The stunning accuracy in the Lord’s prediction of the precise events of Tyre as told by Ezekiel–were fulfilled to the letter by the invasion of Nebuchadnezzar, and later by Alexander the Great. After thirteen years of unsuccessful offensives by Nebuchadnezzar against Tyre, Alexander destroyed the city in one of the most brilliant engineering feats of all history. Taking the rubble onshore from the former old city of Tyre, Alexander build a causeway out to the new city of Tyre one half mile offshore, and besieged and captured the once impregnable city.
The name “Tyre” means rock—so named because the entire city was built upon a rock. Tyre was really two cities: Old Tyre on the coast of the Mediterranean sea; and New Tyre, one half mile offshore, built upon an island of solid rock.
Joshua described Tyre as a “fortified city.”
And the border turned to Ramah and to the fortified city of Tyre… Joshua 19:29
The combined population of both cities of Tyre was over 40,000. This is the location from where King Solomon received the cedar timbers from King Hiram that were used in the construction of the Temple at Jerusalem.
During the time that King Nebuchadnezzar of Babylon was laying siege to Jerusalem, word of their destruction reaches Tyre; and the people of these two cities begin to rejoice over the fall of Jerusalem.
Both Tyre and Jerusalem were on the major trade route for all of the ships that passed through the Mediterranean sea. As a result, Tyre and Jerusalem became extremely wealthy. If Jerusalem were to collapse at the hands of the Babylonians, then all of the trade and the profits from that trade would fall to Tyre alone.
The Lord sent judgment to Israel and Judah for their refusal to obey Him. He placed their citizens in captivity under Babylon for seventy years. While God’s people are suffering through their chastening, Tyre began to rejoice over their peril and to mock the Jews.
It is clear from scripture that the Lord takes persona offense when He is disciplining His people and their enemies rejoice over their trials. As a result of the scorn of Tyre—God, through the prophet Ezekiel, pronounces a judgment upon the city. The Lord declares that “He is against Tyre.”

──────

What to do >> List every person to whose name the text about Tyre attaches the title "King", in order of first appearance with that title.

Dataset entries >>
──────

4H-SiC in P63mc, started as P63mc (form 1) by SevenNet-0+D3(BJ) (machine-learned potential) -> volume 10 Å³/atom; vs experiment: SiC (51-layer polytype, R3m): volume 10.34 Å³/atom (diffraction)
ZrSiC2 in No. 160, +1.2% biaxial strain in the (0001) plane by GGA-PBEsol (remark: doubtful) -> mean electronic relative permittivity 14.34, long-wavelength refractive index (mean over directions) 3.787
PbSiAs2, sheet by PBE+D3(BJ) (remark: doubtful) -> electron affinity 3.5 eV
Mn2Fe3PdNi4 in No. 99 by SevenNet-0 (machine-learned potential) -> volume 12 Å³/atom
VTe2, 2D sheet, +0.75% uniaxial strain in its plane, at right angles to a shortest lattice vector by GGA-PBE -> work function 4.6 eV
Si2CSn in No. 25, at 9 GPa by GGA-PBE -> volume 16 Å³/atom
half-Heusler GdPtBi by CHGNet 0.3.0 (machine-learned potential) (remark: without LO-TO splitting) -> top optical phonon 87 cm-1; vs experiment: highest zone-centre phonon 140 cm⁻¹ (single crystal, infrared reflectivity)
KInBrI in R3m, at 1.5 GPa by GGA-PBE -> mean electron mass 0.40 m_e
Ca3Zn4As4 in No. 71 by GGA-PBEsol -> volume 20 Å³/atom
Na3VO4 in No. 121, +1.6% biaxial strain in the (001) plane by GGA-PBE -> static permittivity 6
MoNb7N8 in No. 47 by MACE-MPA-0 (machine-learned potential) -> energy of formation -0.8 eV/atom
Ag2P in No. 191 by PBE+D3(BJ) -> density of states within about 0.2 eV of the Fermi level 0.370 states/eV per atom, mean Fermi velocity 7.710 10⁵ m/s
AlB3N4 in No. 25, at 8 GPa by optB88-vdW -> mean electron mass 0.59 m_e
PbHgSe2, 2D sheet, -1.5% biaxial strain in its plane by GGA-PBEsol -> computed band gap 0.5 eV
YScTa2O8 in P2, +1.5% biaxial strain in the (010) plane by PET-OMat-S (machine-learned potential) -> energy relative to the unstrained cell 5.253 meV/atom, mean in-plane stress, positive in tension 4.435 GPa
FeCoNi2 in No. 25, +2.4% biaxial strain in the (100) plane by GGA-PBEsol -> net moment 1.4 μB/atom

──────

Finished task >>
- King Solomon
- King Hiram
- King Nebuchadnezzar of Babylon